For most people, as the Father rescues them from the power of darkness and re-plants them in the kingdom of His Son, they rejoice at the grace that has been shown them and sing about it in church. They are happy to learn correct doctrine, and they look forward to heaven. But there’s something missing if that’s all that happens. Again, it’s the transformation of the inner self, the reforming of the soul, the constructing of character in the image of Jesus Christ.
Willard’s first insight is surprisingly simple, and almost seems disingenuous: most of us aren’t transformed deeply because we never intend to be. We look at Jesus’ instructions and we smile at them; we’re vaguely attracted to them, and we think they seem like good ideas, but ultimately we ignore them, because they seem like they’re impossible.

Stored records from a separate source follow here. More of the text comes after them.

Relaxed structures: I41/a NbO2(100) on P63/mmc MoTe2(0001)

1 cell of NbO2(100) on 8 of MoTe2(0001), with [001] along [1-100]; the film is strained by +3.6% and +2.6% in the plane and −2.0% along its normal. The learned potential PET-MAD placed the film on the substrate, for up to three pairs of terminations. DFT then relaxed up to 6 Å on each side of the interface, with the rest of the substrate held and the rest of the film rigid, and the same atoms of each slab alone.

The interface (32 Mo, 64 Nb, 128 O and 64 Te atoms), relaxed in r2SCAN+rVV10:
288
Lattice="0 6.1415 0 -14.1833 0 0 0 0 67.2" pbc="T T F"
Te -12.415 1.024 6.894
Te -8.869 1.024 6.894
Te -5.324 1.024 6.894
Te -1.778 1.024 6.894
Te -10.642 4.094 6.894
Te -7.097 4.094 6.894
Te -3.551 4.094 6.894
Te -0.005 4.094 6.894
Mo -10.644 2.048 8.684
Mo -7.099 2.048 8.684
Mo -3.553 2.048 8.684
Mo -0.007 2.048 8.684
Mo -12.417 5.119 8.684
Mo -8.871 5.119 8.684
Mo -5.326 5.119 8.684
Mo -1.78 5.119 8.684
Te -12.416 1.024 10.477
Te -8.87 1.024 10.477
Te -5.325 1.024 10.477
Te -1.779 1.024 10.477
Te -10.643 4.094 10.477
Te -7.098 4.094 10.477
Te -3.552 4.094 10.477
Te -0.006 4.094 10.477
Te -10.637 2.047 13.955
Te -7.092 2.047 13.955
Te -3.546 2.047 13.955
Te 0 2.047 13.955
Te -12.41 5.118 13.955
Te -8.865 5.118 13.955
Te -5.319 5.118 13.955
Te -1.773 5.118 13.955
Mo -12.41 1.024 15.751
Mo -8.865 1.024 15.751
Mo -5.319 1.024 15.751
Mo -1.773 1.024 15.751
Mo -10.637 4.094 15.751
Mo -7.092 4.094 15.751
Mo -3.546 4.094 15.751
Mo 0 4.094 15.751
Te -10.637 2.047 17.546
Te -7.092 2.047 17.546
Te -3.546 2.047 17.546
Te 0 2.047 17.546
Te -12.41 5.118 17.546
Te -8.865 5.118 17.546
Te -5.319 5.118 17.546
Te -1.773 5.118 17.546
Te -12.41 1.024 21.075
Te -8.865 1.024 21.075
Te -5.319 1.024 21.075
Te -1.773 1.024 21.075
Te -10.637 4.094 21.075
Te -7.092 4.094 21.075
Te -3.546 4.094 21.075
Te 0 4.094 21.075
Mo -10.637 2.047 22.87
Mo -7.092 2.047 22.87
Mo -3.546 2.047 22.87
Mo 0 2.047 22.87
Mo -12.41 5.118 22.87
Mo -8.865 5.118 22.87
Mo -5.319 5.118 22.87
Mo -1.773 5.118 22.87
Te -12.41 1.024 24.666
Te -8.865 1.024 24.666
Te -5.319 1.024 24.666
Te -1.773 1.024 24.666
Te -10.637 4.094 24.666
Te -7.092 4.094 24.666
Te -3.546 4.094 24.666
Te 0 4.094 24.666
Te -14.179 2.037 28.127
Te -10.627 2.035 28.133
Te -7.084 2.036 28.135
Te -3.539 2.038 28.148
Te -12.415 5.105 28.134
Te -8.857 5.104 28.13
Te -5.322 5.106 28.147
Te -1.771 5.106 28.132
Mo -12.41 1.017 29.923
Mo -8.847 1.004 29.926
Mo -5.324 1.016 29.938
Mo -1.749 1.003 29.929
Mo -10.631 4.09 29.923
Mo -7.102 4.073 29.937
Mo -3.536 4.098 29.938
Mo -0.009 4.077 29.929
Te -14.173 2.032 31.737
Te -10.621 2.038 31.687
Te -7.096 2.027 31.75
Te -3.523 2.036 31.688
Te -12.419 5.109 31.699
Te -8.868 5.107 31.736
Te -5.332 5.106 31.71
Te -1.759 5.11 31.746
O -11.312 3.544 34.441
O -4.216 3.583 34.445
O -11.305 0.501 34.461
O -4.209 0.468 34.463
O -13.494 2.013 35.544
O -9.287 2.046 35.538
Nb -4.041 2.033 35.52
O -2.041 2.027 35.53
O -13.326 5.059 35.53
Nb -11.118 5.086 35.528
O -6.407 5.099 35.534
Nb -11.528 2.043 35.607
O -6.214 2.054 35.555
O -9.137 5.088 35.562
Nb -4.424 5.076 35.613
O -2.217 5.071 35.584
Nb -0.686 0.248 35.679
Nb -7.763 0.726 35.683
Nb -7.761 3.393 35.866
Nb -0.681 3.721 35.862
O -11.328 0.48 37
O -4.239 0.503 37.002
O -11.316 3.535 37.014
O -4.222 3.575 37.019
O -7.744 0.504 37.571
O -0.644 0.471 37.565
O -7.752 3.511 37.721
O -0.658 3.598 37.717
Nb -11.281 0.207 38.963
Nb -4.192 0.769 38.961
O -12.753 2.005 38.986
O -9.826 1.99 39.02
O -5.781 2.071 39.029
O -2.629 2.079 38.99
O -12.869 5.049 39.024
O -9.719 5.035 38.985
O -5.664 5.109 38.985
O -2.737 5.136 39.02
Nb -7.913 1.861 39.121
Nb -0.477 1.875 39.06
Nb -4.205 3.416 39.099
Nb -11.293 3.701 39.101
Nb -7.571 5.233 39.062
Nb -0.821 5.245 39.109
O -0.662 3.534 40.371
O -7.754 3.578 40.375
O -7.757 0.392 40.564
O -0.647 0.562 40.551
O -4.246 0.411 40.893
O -11.309 0.581 40.89
O -11.321 3.538 41.075
O -4.235 3.584 41.074
Nb -7.799 3.365 42.298
Nb -0.725 3.784 42.294
Nb -4.093 1.846 42.404
Nb -11.558 1.895 42.385
O -13.448 2.009 42.399
O -6.221 2.045 42.414
O -2.19 1.986 42.41
O -9.349 2.054 42.407
O -13.318 5.073 42.406
O -9.297 5.143 42.416
O -6.36 5.109 42.408
O -2.258 5.085 42.401
Nb -4.474 5.231 42.383
Nb -11.202 5.276 42.399
Nb -0.713 0.273 42.535
Nb -7.827 0.732 42.534
O -11.341 3.541 43.707
O -4.237 3.586 43.713
O -4.223 0.375 43.892
O -11.322 0.604 43.894
O -0.66 3.446 44.258
O -7.749 3.672 44.266
O -7.757 0.457 44.445
O -0.643 0.501 44.447
Nb -4.16 3.323 45.624
Nb -11.279 3.788 45.618
O -5.764 1.997 45.743
O -2.633 1.989 45.748
O -9.798 2.054 45.743
Nb -7.901 2.192 45.747
O -2.69 5.027 45.739
O -12.849 5.115 45.749
O -5.627 5.075 45.75
O -12.725 2.034 45.752
Nb -0.438 2.157 45.769
Nb -0.79 4.912 45.76
Nb -7.517 4.96 45.774
O -9.728 5.1 45.755
Nb -11.265 0.278 45.861
Nb -4.193 0.693 45.861
O -7.754 0.464 47.078
O -0.663 0.507 47.081
O -0.666 3.463 47.271
O -7.738 3.632 47.258
O -11.338 3.482 47.599
O -4.218 3.652 47.597
O -11.326 0.513 47.781
O -4.23 0.467 47.782
Nb -0.707 0.294 49.005
Nb -7.817 0.713 49.001
O -13.452 2.038 49.115
O -9.35 2.014 49.107
O -6.227 2.002 49.112
O -2.205 2.072 49.123
Nb -11.566 2.16 49.09
Nb -4.11 2.206 49.106
Nb -11.185 4.917 49.111
Nb -4.466 4.966 49.092
O -13.313 5.116 49.121
O -9.282 5.057 49.116
O -6.356 5.079 49.106
O -2.257 5.125 49.113
Nb -7.805 3.344 49.242
Nb -0.735 3.803 49.24
O -11.329 0.515 50.419
O -4.249 0.47 50.414
O -11.315 3.445 50.599
O -4.23 3.675 50.601
O -7.752 0.376 50.965
O -0.657 0.601 50.973
O -0.666 3.528 51.151
O -7.734 3.572 51.153
Nb -11.251 0.252 52.331
Nb -4.188 0.718 52.325
O -9.781 1.957 52.445
O -12.855 5.068 52.45
O -2.707 5.125 52.449
Nb -7.882 1.841 52.466
Nb -0.425 1.889 52.48
O -12.718 2.004 52.457
O -5.757 2.044 52.456
O -2.637 2.029 52.462
O -9.725 5.06 52.455
O -5.634 5.105 52.459
Nb -7.53 5.228 52.476
Nb -0.809 5.263 52.454
Nb -4.173 3.349 52.567
Nb -11.285 3.764 52.567
O -0.662 3.534 53.784
O -7.754 3.578 53.788
O -7.757 0.392 53.977
O -0.647 0.562 53.965
O -4.246 0.411 54.306
O -11.309 0.581 54.303
O -11.321 3.538 54.489
O -4.235 3.584 54.487
Nb -11.654 1.932 55.66
Nb -7.855 3.396 55.749
Nb -0.76 3.728 55.746
Nb -4.564 5.189 55.655
O -13.543 2.021 55.809
O -9.39 2.052 55.833
O -6.45 5.092 55.818
O -2.298 5.058 55.82
Nb -0.781 0.225 55.9
Nb -7.871 0.755 55.903
Nb -4.164 1.855 55.907
O -2.22 1.967 55.88
O -6.252 2.062 55.862
O -13.344 5.056 55.858
O -9.31 5.143 55.887
Nb -11.253 5.266 55.901
O -11.36 3.474 57.028
O -4.269 3.647 57.029
O -4.288 0.192 57.208
O -11.396 0.777 57.212
O -7.726 0.47 57.88
O -0.629 0.503 57.877
O -0.666 3.526 57.863
O -7.752 3.584 57.866
Nb -4.189 3.373 58.848
Nb -11.28 3.748 58.849
Nb -11.273 0.225 58.99
Nb -4.18 0.753 58.986
O -9.896 2.042 59.244
O -2.805 5.059 59.242
Nb -7.969 2.035 59.297
Nb -0.407 2.045 59.305
O -12.661 2.063 59.286
O -5.569 5.044 59.284
Nb -7.501 5.069 59.308
Nb -0.876 5.078 59.295
O -5.641 2.067 59.401
O -2.721 2.078 59.394
O -12.736 5.045 59.4
O -9.809 5.037 59.394
O -7.736 0.491 60.404
O -0.653 0.484 60.401
O -7.733 3.547 60.44
O -0.64 3.57 60.437

The strained slab of I41/a NbO2(100) alone (64 Nb and 128 O atoms), relaxed in r2SCAN+rVV10:
192
Lattice="0 6.1415 0 -14.1833 0 0 0 0 40.32" pbc="T T F"
O -4.226 0.464 7.147
O -11.323 3.529 7.126
O -4.235 3.561 7.126
O -11.319 0.482 7.151
O -13.525 2.009 8.231
O -9.283 2.033 8.236
O -6.27 2.037 8.223
Nb -4.057 2.02 8.214
O -2.045 2.017 8.245
O -13.367 5.053 8.217
Nb -11.146 5.064 8.219
O -6.433 5.085 8.236
O -2.191 5.058 8.234
Nb -11.524 2.023 8.287
O -9.137 5.076 8.251
Nb -4.433 5.063 8.29
Nb -0.693 0.267 8.444
Nb -7.784 0.683 8.447
Nb -7.78 3.388 8.614
Nb -0.689 3.7 8.611
O -11.343 0.463 9.702
O -4.256 0.491 9.699
O -11.33 3.528 9.708
O -4.237 3.57 9.71
O -7.756 0.486 10.315
O -0.658 0.479 10.309
O -7.763 3.508 10.457
O -0.671 3.577 10.454
Nb -11.288 0.204 11.679
Nb -4.199 0.752 11.677
O -12.761 2 11.713
O -9.835 1.978 11.737
O -2.639 2.065 11.713
O -12.882 5.041 11.749
O -9.729 5.027 11.706
O -5.674 5.095 11.712
O -2.745 5.128 11.737
Nb -0.483 1.867 11.808
O -5.795 2.058 11.752
Nb -4.214 3.4 11.818
Nb -11.303 3.695 11.82
Nb -7.577 5.222 11.809
Nb -0.825 5.231 11.846
Nb -7.916 1.855 11.86
O -0.676 3.525 13.101
O -7.768 3.569 13.105
O -7.771 0.383 13.294
O -0.66 0.553 13.281
O -4.26 0.402 13.623
O -11.323 0.572 13.62
O -11.335 3.529 13.805
O -4.248 3.575 13.804
Nb -7.812 3.356 15.028
Nb -0.738 3.775 15.024
Nb -4.106 1.837 15.134
Nb -11.572 1.886 15.115
O -13.461 1.999 15.129
O -9.362 2.045 15.137
O -6.234 2.036 15.144
O -2.204 1.977 15.139
O -13.332 5.064 15.135
O -9.31 5.134 15.146
O -6.374 5.1 15.138
O -2.272 5.076 15.13
Nb -4.488 5.222 15.113
Nb -11.215 5.267 15.129
Nb -0.727 0.264 15.265
Nb -7.84 0.723 15.263
O -11.354 3.532 16.437
O -4.251 3.577 16.442
O -4.236 0.365 16.622
O -11.335 0.595 16.624
O -0.674 3.437 16.988
O -7.762 3.663 16.996
O -7.771 0.448 17.174
O -0.656 0.492 17.176
Nb -11.293 3.779 18.348
Nb -4.173 3.314 18.354
O -12.739 2.025 18.482
O -9.812 2.045 18.473
O -5.777 1.988 18.473
O -2.647 1.98 18.478
Nb -0.452 2.148 18.499
Nb -7.914 2.183 18.477
Nb -0.803 4.903 18.489
Nb -7.53 4.95 18.503
O -2.703 5.018 18.468
O -12.862 5.106 18.479
O -9.742 5.091 18.485
O -5.64 5.066 18.48
Nb -11.278 0.269 18.59
Nb -4.207 0.684 18.59
O -7.767 0.454 19.808
O -0.676 0.498 19.811
O -0.679 3.454 20
O -7.752 3.623 19.988
O -11.351 3.473 20.329
O -4.231 3.643 20.326
O -11.34 0.504 20.51
O -4.243 0.458 20.512
Nb -0.721 0.285 21.735
Nb -7.83 0.704 21.731
O -13.465 2.029 21.845
O -9.363 2.005 21.837
O -6.24 1.993 21.842
Nb -11.579 2.151 21.82
Nb -4.124 2.197 21.836
Nb -11.198 4.908 21.841
O -9.295 5.048 21.846
Nb -4.48 4.957 21.822
O -6.37 5.07 21.835
O -2.271 5.116 21.843
O -2.219 2.063 21.852
O -13.326 5.106 21.85
Nb -7.818 3.335 21.972
Nb -0.749 3.794 21.97
O -11.342 0.506 23.149
O -4.263 0.461 23.144
O -11.328 3.436 23.329
O -4.243 3.666 23.331
O -7.765 0.367 23.695
O -0.671 0.592 23.703
O -0.679 3.519 23.881
O -7.748 3.563 23.883
Nb -11.265 0.243 25.061
Nb -4.201 0.709 25.055
Nb -7.895 1.832 25.196
O -9.795 1.948 25.175
Nb -0.439 1.88 25.21
O -12.732 1.995 25.186
O -5.771 2.035 25.186
O -2.65 2.02 25.191
O -12.869 5.059 25.179
O -9.738 5.051 25.185
O -5.647 5.096 25.189
O -2.72 5.116 25.179
Nb -7.543 5.218 25.206
Nb -0.823 5.254 25.184
Nb -4.186 3.339 25.297
Nb -11.298 3.755 25.297
O -0.676 3.525 26.514
O -7.768 3.569 26.518
O -7.771 0.383 26.707
O -0.66 0.553 26.694
O -4.26 0.402 27.036
O -11.323 0.572 27.033
O -11.335 3.529 27.219
O -4.248 3.575 27.217
Nb -11.667 1.923 28.39
Nb -4.577 5.18 28.385
O -13.556 2.012 28.539
Nb -7.869 3.386 28.479
Nb -0.773 3.719 28.476
O -2.312 5.049 28.55
O -6.463 5.083 28.548
Nb -0.794 0.216 28.63
Nb -7.884 0.746 28.633
Nb -4.177 1.846 28.637
O -9.404 2.043 28.563
O -2.233 1.958 28.61
O -6.265 2.053 28.591
O -13.357 5.046 28.587
O -9.324 5.134 28.617
Nb -11.267 5.257 28.631
O -11.373 3.465 29.758
O -4.282 3.638 29.759
O -4.301 0.182 29.938
O -11.409 0.768 29.941
O -7.74 0.461 30.61
O -0.642 0.494 30.607
O -0.68 3.517 30.592
O -7.765 3.575 30.596
Nb -4.202 3.364 31.578
Nb -11.293 3.738 31.579
Nb -11.286 0.215 31.72
Nb -4.193 0.744 31.716
O -9.909 2.033 31.974
Nb -7.983 2.026 32.026
Nb -0.421 2.036 32.035
O -12.675 2.054 32.016
O -5.583 5.035 32.014
O -2.818 5.049 31.972
Nb -7.514 5.06 32.038
Nb -0.889 5.069 32.024
O -5.655 2.058 32.131
O -2.734 2.069 32.124
O -12.75 5.036 32.129
O -9.822 5.027 32.123
O -7.749 0.482 33.134
O -0.666 0.475 33.131
O -7.747 3.538 33.17
O -0.653 3.56 33.167

The strained slab of I41/a NbO2(100) alone (64 Nb and 128 O atoms), relaxed in r2SCAN+rVV10:
192
Lattice="0 6.1415 0 -14.1833 0 0 0 0 40.32" pbc="T T F"
O -9.711 3.464 7.143
O -2.623 3.466 7.14
O -9.713 0.41 7.166
O -2.631 0.355 7.164
O -7.51 1.922 8.239
O -4.819 1.921 8.236
Nb -2.785 1.912 8.223
O -11.886 5 8.249
Nb -9.918 5.003 8.237
O -7.628 5.024 8.161
O -4.707 5.018 8.168
O -0.447 4.994 8.248
O -11.702 1.901 8.299
O -0.638 1.895 8.271
Nb -9.533 1.955 8.305
Nb -2.403 4.96 8.312
Nb -13.255 3.213 8.427
Nb -6.164 3.644 8.443
Nb -6.165 0.238 8.606
Nb -13.258 0.574 8.585
O -9.675 0.375 9.716
O -2.637 0.368 9.717
O -9.684 3.49 9.716
O -2.642 3.471 9.717
O -13.288 3.449 10.304
O -6.177 3.473 10.301
O -6.173 0.358 10.447
O -13.27 0.452 10.451
Nb -9.732 0.132 11.698
Nb -2.646 0.654 11.692
O -8.275 1.949 11.705
O -11.191 1.952 11.736
O -4.211 1.954 11.706
O -1.061 1.952 11.743
O -11.302 4.976 11.706
O -1.191 4.983 11.701
Nb -13.11 2.099 11.847
Nb -6.364 2.062 11.788
Nb -2.643 3.31 11.849
Nb -9.732 3.627 11.845
Nb -13.46 4.874 11.77
O -8.143 4.98 11.757
O -4.102 4.978 11.75
Nb -6.026 4.837 11.856
O -13.287 0.38 13.082
O -6.183 0.425 13.087
O -6.169 3.355 13.267
O -13.267 3.584 13.268
O -2.606 0.285 13.632
O -9.695 0.51 13.64
O -9.703 3.437 13.819
O -2.588 3.481 13.821
Nb -6.105 0.162 14.998
Nb -13.225 0.627 14.992
Nb -9.463 1.798 15.148
Nb -2.736 1.751 15.134
O -11.674 1.938 15.129
O -7.572 1.913 15.124
O -4.635 1.866 15.113
O -0.611 1.953 15.123
O -11.744 5.034 15.117
O -7.71 4.978 15.117
O -4.579 4.969 15.122
O -0.488 5.014 15.127
Nb -2.384 5.137 15.143
Nb -9.847 5.172 15.121
Nb -13.21 3.258 15.235
Nb -6.139 3.673 15.235
O -9.7 3.444 16.452
O -2.608 3.487 16.456
O -2.611 0.301 16.645
O -9.684 0.471 16.632
O -13.283 0.321 16.974
O -6.163 0.491 16.971
O -6.175 3.447 17.156
O -13.272 3.494 17.155
Nb -2.653 3.275 18.379
Nb -9.762 3.693 18.375
Nb -13.13 1.755 18.485
Nb -6.412 1.805 18.466
O -11.227 1.895 18.491
O -8.302 1.918 18.48
O -4.203 1.963 18.488
O -1.075 1.954 18.495
O -11.296 4.995 18.482
O -8.172 4.983 18.487
O -1.214 5.018 18.489
Nb -13.512 5.14 18.464
O -4.151 5.053 18.497
Nb -6.056 5.186 18.48
Nb -9.751 0.183 18.616
Nb -2.681 0.642 18.615
O -13.274 3.495 19.793
O -6.195 3.451 19.788
O -13.26 0.284 19.973
O -6.176 0.514 19.975
O -9.698 3.356 20.339
O -2.603 3.581 20.347
O -9.68 0.41 20.527
O -2.611 0.366 20.526
Nb -13.197 3.232 21.705
Nb -6.133 3.698 21.699
O -11.671 1.898 21.829
O -7.579 1.943 21.833
O -0.618 1.907 21.824
O -4.652 1.963 21.824
Nb -2.755 2.102 21.828
Nb -9.827 4.822 21.841
O -11.727 4.937 21.82
O -7.703 5.024 21.83
O -4.582 5.009 21.836
O -0.48 4.984 21.831
Nb -6.119 0.187 21.941
Nb -13.23 0.602 21.941
Nb -9.475 2.066 21.85
Nb -2.371 4.869 21.855
O -9.7 0.417 23.162
O -2.608 0.373 23.159
O -2.592 3.542 23.339
O -9.703 3.372 23.352
O -6.192 3.391 23.68
O -13.255 3.562 23.677
O -13.267 0.376 23.863
O -6.18 0.423 23.861
Nb -9.745 0.204 25.086
Nb -2.671 0.623 25.082
O -8.306 1.948 25.196
O -4.204 1.924 25.188
O -1.081 1.912 25.193
O -11.242 1.982 25.204
Nb -13.148 2.115 25.187
Nb -6.42 2.07 25.171
Nb -6.039 4.826 25.192
Nb -13.504 4.875 25.173
O -11.294 5.034 25.194
O -8.167 5.025 25.202
O -4.136 4.966 25.197
O -1.21 4.989 25.187
Nb -2.659 3.253 25.323
Nb -9.772 3.713 25.321
O -13.287 0.38 26.495
O -6.183 0.425 26.5
O -6.169 3.355 26.68
O -13.267 3.584 26.682
O -2.606 0.285 27.046
O -9.695 0.51 27.054
O -9.703 3.437 27.232
O -2.588 3.481 27.234
Nb -6.061 0.228 28.445
Nb -13.159 0.567 28.44
Nb -9.363 1.851 28.413
Nb -2.277 5.09 28.408
O -4.535 5.021 28.548
Nb -2.664 1.746 28.641
O -11.634 1.905 28.551
O -7.468 1.937 28.554
O -4.612 1.863 28.601
O -0.587 1.932 28.596
Nb -13.161 3.212 28.609
Nb -6.069 3.728 28.609
O -7.679 5 28.588
O -0.38 4.995 28.553
O -11.708 5.071 28.598
Nb -9.76 5.183 28.642
O -9.672 3.391 29.764
O -2.584 3.542 29.765
O -2.536 0.094 29.96
O -9.645 0.691 29.956
O -13.267 0.383 30.599
O -6.178 0.407 30.594
O -6.163 3.447 30.592
O -13.262 3.483 30.592
Nb -2.637 3.278 31.589
Nb -9.731 3.66 31.592
Nb -9.738 0.133 31.731
Nb -2.647 0.658 31.732
Nb -13.044 1.91 32.024
Nb -6.421 1.922 32.019
O -11.111 1.954 31.985
O -8.344 1.968 32.01
O -1.253 4.948 32.015
Nb -13.511 5.006 32.024
Nb -5.953 5.015 32.024
O -4.018 4.968 31.982
O -4.099 1.989 32.144
O -1.176 1.975 32.134
O -11.194 4.945 32.145
O -8.264 4.956 32.128
O -13.274 3.457 33.128
O -6.186 3.472 33.127
O -13.28 0.395 33.161
O -6.182 0.398 33.155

They actually are impossible for most of us, because we’re out of shape spiritually. This only serves to reinforce the cycle, unfortunately. For example, it’s impossible for me to run a marathon right now, because I’m not in good enough physical shape to do it. Because it’s impossible for me, I despair and don’t run. And because I don’t run, it’s impossible for me to run a marathon. Or maybe some of us don’t pray because God seems distant. And the reason He seems distant is that we don’t pray. This is where growth in grace comes in, where baby steps have to be taken. This is intention.
I once talked to a professor about what I’d need to do to get a Ph.D in biblical studies if I studied under him. He told me (among other things) that I’d need to learn Greek, Hebrew, and German before I started studying under him. Now I might think having a Ph.D is a wonderful thing, but unless I actually find a way to learn Greek, Hebrew, and German, I’m never going to get there. Our spiritual lives aren’t so different from that. We may think it would be a wonderful thing to be full of peace, to live joyfully and robustly, to have our lives speak of the glories of God, but unless we actually take the time and effort to do the things that make for that kind of life, we’re never going to get there.
So what kind of a person are you becoming? What kind of a person do you want to become? What do you need to do in order to become that? What do you intend to do about it?